I was just finishing reading Complexity by M. Mitchell Waldrop and near the end he wrote about a conference held in 1990 regarding sustainability…
1. A demographic transition to a roughly stable world population.
2. A technological transition to a minimal environmental impact per person
3. An economic transition to a world in which serious attempts are made to charge the real costs of goods and services – including environmental costs – so that there are incentives for the world economy to live off nature’s “income” rather than depleting its “capital”.
4. A social transition to a broader sharing of that income, along with increased opportunities for nondestructive employment for the poor families of the world.
5. An institutional transition to a set of supranational alliances that facilitate a global attack on global problems and allow various aspects of policy to be integrated with one another.
6. An information transition to a world in which scientific research, education and global monitoring allow large numbers of people to understand the nature of the challenges they face.
I thought this was a nice holistic view of the issues that need to be tackled (also I like point 3 and his use of the world deplete:) I think breaking up the problem into the different types of transitions that need to occur make us feel like we all can use our particular skill to help solve the problem.
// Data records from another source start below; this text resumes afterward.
[ωB97M-V//ωB97X-D3(BJ)] gaseous Al(NH2)3, name: triamidoaluminium: change in the cation's energy on relaxing from the neutral's geometry = -0.29 eV
[ωB97M-V//ωB97X-D3(BJ)] gaseous Mo(NH2)⁻, quintet, anion of: amidomolybdenum: electronic energy of the septet relative to the quintet = 0.37 eV
[r²SCAN on r²SCAN+rVV10 geometries] CH2-bridged OSG (SiCOH) with CH2 at 25% of the bridging sites (modeled as Si32C16O48H32), one Kr atom, lowest-energy solute site in one amorphous cell, centred 3.37 Å from the nearest atom of the solute-free host, minimum solute–host separation r(Kr–H) = 3.39 Å (remark: not checked against measurements; the glass is a bond-switching model): solution energy (from the free gas, negative if bound) = -0.10 eV
[transition-state theory on r²SCAN+rVV10] α-cristobalite SiO2(101) with single silanols (one OH per surface Si) at 4.9 per nm², reaction O-Hf(NEtMe)3* → O-HfH(NEtMe)2* + MeN=CHMe (β-hydride elimination; following O-H* + Hf(NEtMe)4 → O-Hf(NEtMe)3* + HNEtMe; the grafted Hf is bonded to one O and one OH of the surface), 1.63 nm² simulation cell (remark: not checked against measurements; the products lie above the transition state; the saddle may be that of another motion): log10 of the rate constant of crossing the barrier in s⁻¹ (100 °C) = -8.2, log10 of the rate constant of crossing the barrier in s⁻¹ (200 °C) = -3.7, log10 of the rate constant of crossing the barrier in s⁻¹ (300 °C) = -0.8, log10 of the rate constant of crossing the barrier in s⁻¹ (400 °C) = 1.2
[r²SCAN molecular dynamics] fluorinated monoclinic HfO2(-111) at a coverage of 18.3 F nm⁻², one impact of a neutral 25 eV H atom, normal incidence, impact parameters 1.14 Å to F (1.0 Å above the surface) and 1.30 Å to Hf (0.5 Å below), slab at 0 K, depth measured from the topmost host atom, positive inward (remark: one trajectory, not a mean): distance from the projectile to its nearest atom (at 5.7 fs) = 1.31 Å, distance from the projectile to its nearest atom (at 6.7 fs) = 1.04 Å, distance from the projectile to its nearest atom (at 14.8 fs) = 1.14 Å, distance from the projectile to its nearest atom (at 25.5 fs) = 1.10 Å, distance from the projectile to its nearest atom (at 30.4 fs) = 0.58 Å, distance from the projectile to its nearest atom (at 34.3 fs) = 1.08 Å
[HSE06] Cl-for-O substitution in the W(110)/a-Al2O3/W(110) stack (excess O: 6.2 nm⁻²), 1.8 Å from the outermost electrode layer at interface 1, site with 1 Al + 3 W nearest neighbours, areal density 8.8×10¹³ cm⁻² (remark: one site in one model; the defect moves or rebonds away from this site; unstable Bader basins): number of Bader electrons that the electrode gains from the defect = 0.68, Bader charge of the Cl atom = -0.72 e
[PW6B95-D3(BJ)//ωB97X-D3(BJ) (ωB97X-V for some structures)] gas-phase reaction Ru(C2H5)Cp(CO)2 + SiH(NH2)3 → RuH(C2H5)(CO)2 + Si(NH2)3(cyclo[CHCHCHCHCH]), second reactant: a molecular model of a hydride on nitride; surface modeled: silicon nitride (remark: not checked against measurements): reaction enthalpy at 298 K = 168.3 kJ/mol
[DD-RSH-CAM] ordered inverse spinel Zn2SnO4 [P4122, tetragonal], Bi at the Zn position (Bi_Zn), 4c Wyckoff site, 4 O neighbors, mean distance 1.99 Å (remark: not converged with the cell's size; spin-orbit coupling matters here, and is left out; the carriers may be the host's own; a charge may not be stable; the host's gap may be too wide): transition level above valence band (+3/+2) = 1.30 eV, transition level below conduction band (+3/+2) = 3.48 eV
[r2SCAN] interstitial Na in amorphous ZrSiO4, net charge +1, Fermi energy at midgap, cell average over ground-state sites (remark: not checked against measurements; a learned potential made the glass): solution energy (against bulk Na) = -2.83 eV, solution energy (against a free Na atom) = -3.90 eV
[transition-state theory with Eckart tunneling on PW6B95-D3(BJ)//ωB97X-D3(BJ)] the gas-phase oxidative addition WCp2 + CH3OH → WH(CH3O)Cp2 (remark: the same calculation in ωB97M-V missed its lab check on rates; needs a change of spin, so may be far slower; may be far slower at low pressure; strong spin-orbit coupling is left out): log10 of the rate constant in cm³ molecule⁻¹ s⁻¹ (100 °C, singlet path, high-pressure limit) = -17.0, log10 of the rate constant in cm³ molecule⁻¹ s⁻¹ (200 °C, singlet path, high-pressure limit) = -16.7, log10 of the rate constant in cm³ molecule⁻¹ s⁻¹ (300 °C, singlet path, high-pressure limit) = -16.4, log10 of the rate constant in cm³ molecule⁻¹ s⁻¹ (400 °C, singlet path, high-pressure limit) = -16.2
[r²SCAN+rVV10] t-Hf0.5Zr0.5O2 (101) slab in vacuum (P42/nmc, 6 cation layers), indexed on a 3.6 × 3.6 × 5.2 Å cell, Hf and Zr in alternate planes, bare, doped with 2 Y for Hf and 1 O vacancy per 45 Å² cell, dopants in the second cation layer (remark: not checked against measurements; the k-mesh can miss a band edge): ionisation energy (face near the dopants) = 6.02 eV, ionisation energy (far face) = 7.15 eV, electron affinity (face near the dopants) = 1.99 eV, electron affinity (far face) = 3.12 eV, computed band gap (counting any surface states) = 4.03 eV
[RPBE ΔSCF on r²SCAN+rVV10 geometries] bare NiAl(110) surface, C atom (bonded to 3 H and Si; one of 2 alike) of intact adsorbed SiMe2(NMe2)2, surface concentration Γ = 1.08 nm⁻² (remark: its lab check passed, but had no case like this; the hole is probably overscreened in this small cell): core-level C 1s binding energy (from the Fermi level, calibrated to one measured line) = 285.01 eV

r2SCAN+rVV10//rev-vdW-DF2 run on the reaction BCl3* → BCl2* + Cl* on Mo(110) (remark: the same calculation in rev-vdW-DF2 missed its lab check) finished: reaction barrier measured from the adsorbed reactant = 0.08 eV, transition-state energy relative to the gas-phase reactant = -2.31 eV
optB88-vdW//rev-vdW-DF2 run on decomposition of adsorbed CF2C(O)CC(CF3)O to adsorbed CC(CF3)O and adsorbed CF2CO on the Rh(211) surface (remark: the same calculation in rev-vdW-DF2 missed its lab check) finished: reaction barrier measured from the adsorbed reactant = 0.98 eV
optB88-vdW//rev-vdW-DF2 run on surface reaction SiH2Cl2_ads → SiHCl2_ads + H_ads on C54-type TiSi2(131) terminated by both Si and Ti atoms (axis convention a < b < c) (remark: the same calculation in rev-vdW-DF2 missed its lab check; it probably has a faster way to split) finished: reaction barrier measured from the adsorbed reactant = 0.00 eV, transition-state energy relative to the gas-phase reactant = -1.58 eV
rev-vdW-DF2 run on cyclo[CCCHCHCHCH](a) → cyclo[CCCCHCHCH](a) + H(a) step on a RuAl(100) slab with Al termination (remark: this method missed its lab check) finished: reaction barrier measured from the adsorbed reactant = 1.61 eV
RPBE//rev-vdW-DF2 run on dissociation of adsorbed OCHC(O)O into adsorbed OC(O)CO and H on Cu(111) finished: reaction barrier measured from the adsorbed reactant = 1.50 eV
optB88-vdW//rev-vdW-DF2 run on reaction Ru(EtCp)2* → Ru(EtCp)* + (EtCp)* on Ru(0001) precovered with 7.5 NH per nm², 1.59 nm² cell (remark: the same calculation in rev-vdW-DF2 missed its lab check on clean surfaces' barriers; a lower path, on which other bonds change too, may exist; the path may rise further; only an estimate, as no saddle converged) finished: reaction barrier measured from the adsorbed reactant = 2.43 eV, transition-state energy relative to the gas-phase reactant = 1.10 eV
RPBE//rev-vdW-DF2 run on reaction Ir(MeCp)* → Ir* + (MeCp)* on Ir(111) (remark: DFT didn't follow the whole path) finished: reaction barrier measured from the adsorbed reactant = 2.04 eV
r2SCAN+rVV10//rev-vdW-DF2 run on reaction Al(acac)* → Al* + acac* on Al-terminated θ-CuAl2(001), acac: acetylacetonate (remark: the same calculation in rev-vdW-DF2 missed its lab check; the surface itself rearranges; DFT didn't follow the whole path) finished: reaction barrier measured from the adsorbed reactant = 0.76 eV
r2SCAN+rVV10//rev-vdW-DF2 run on the reaction Zr(Cp)* → Zr(cyclo[CCHCHCHCH])* + H* on Si-terminated ZrSi2(021) (axes c < a < b) (remark: the same calculation in rev-vdW-DF2 missed its lab check) finished: reaction barrier measured from the adsorbed reactant = 1.88 eV
optB88-vdW//rev-vdW-DF2 run on the reaction cyclo[CH(Si)CHCHCHCH]* → (Cp)* + Si* on Ni/Si-terminated NiSi(111) (remark: the same calculation in rev-vdW-DF2 missed its lab check) finished: reaction barrier measured from the adsorbed reactant = 0.39 eV
rev-vdW-DF2 run on splitting of SiH3OC(CH3)(CHC(CH3)(O))* on Ni(111) into co-product adsorbates acetylacetonate (acac*) and SiH3*, acac: acetylacetonate (remark: this method missed its lab check; a lower, chelated state may have been missed; the path may rise further; it probably has a faster way to split; only an estimate, as no saddle converged) finished: reaction barrier measured from the adsorbed reactant = 0.20 eV
r2SCAN+rVV10//rev-vdW-DF2 run on bond-breaking step that turns adsorbed Al(CH3)Cl2 into adsorbed Al(CH3)Cl plus chlorine adatom on Al/Ir-terminated IrAl(110) (remark: the same calculation in rev-vdW-DF2 missed its lab check) finished: reaction barrier measured from the adsorbed reactant = 0.13 eV, transition-state energy relative to the gas-phase reactant = -2.02 eV
rev-vdW-DF2 run on the reaction AlClI2* → AlI2* + Cl* on Al/Sc-terminated Al3Sc(111) (remark: this method missed its lab check) finished: reaction barrier measured from the adsorbed reactant = 0.32 eV, transition-state energy relative to the gas-phase reactant = -2.01 eV
optB88-vdW//rev-vdW-DF2 run on the reaction Co(PF3)2* → Co(PF3)* + PF3* on Al/Co-terminated CoAl(110) (remark: the same calculation in rev-vdW-DF2 missed its lab check; an earlier saddle may be higher; the saddle is mainly another motion than the bond's breaking) finished: reaction barrier measured from the adsorbed reactant = 0.28 eV
r2SCAN+rVV10//rev-vdW-DF2 run on the reaction CH3C(CH)NH2* → CH3C(CH)NH* + H* on Si-terminated CoSi2(111) (remark: the same calculation in rev-vdW-DF2 missed its lab check) finished: reaction barrier measured from the adsorbed reactant = 0.81 eV
r2SCAN+rVV10//rev-vdW-DF2 run on reaction Ti(CH3CH(CH2)CH3)CpCl2* → TiCpCl2* + CH3CH(CH2)CH3* on Al-terminated Al3Ti(110) (remark: the same calculation in rev-vdW-DF2 missed its lab check; may include the slab's own magnetism; the saddle is mainly another motion than the bond's breaking) finished: reaction barrier measured from the adsorbed reactant = 0.63 eV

As a student of communication design, I feel like I can help in the information transition, and I think this project is a demonstration of a type of information transition. This goes to show that you don’t have to be an engineer, politician, or architect to have an impact. I think it should also be noted that this is an extremely complex problem, and looking to make any of these transitions independently of any of the others is impossible. Each transition is interdependent.
On a side note, tonight I went to the Toronto launch of the World Changing book. Edward Burtynsky hosted the event and spoke about his work in China and about his involvement with the World Changing team and with Zero Footprint. I haven’t picked up the book yet but it looks good, also I would recommend you check out their blog, they have also just started a local Canadian blog as well and are looking for submissions of world changing work going on in your area.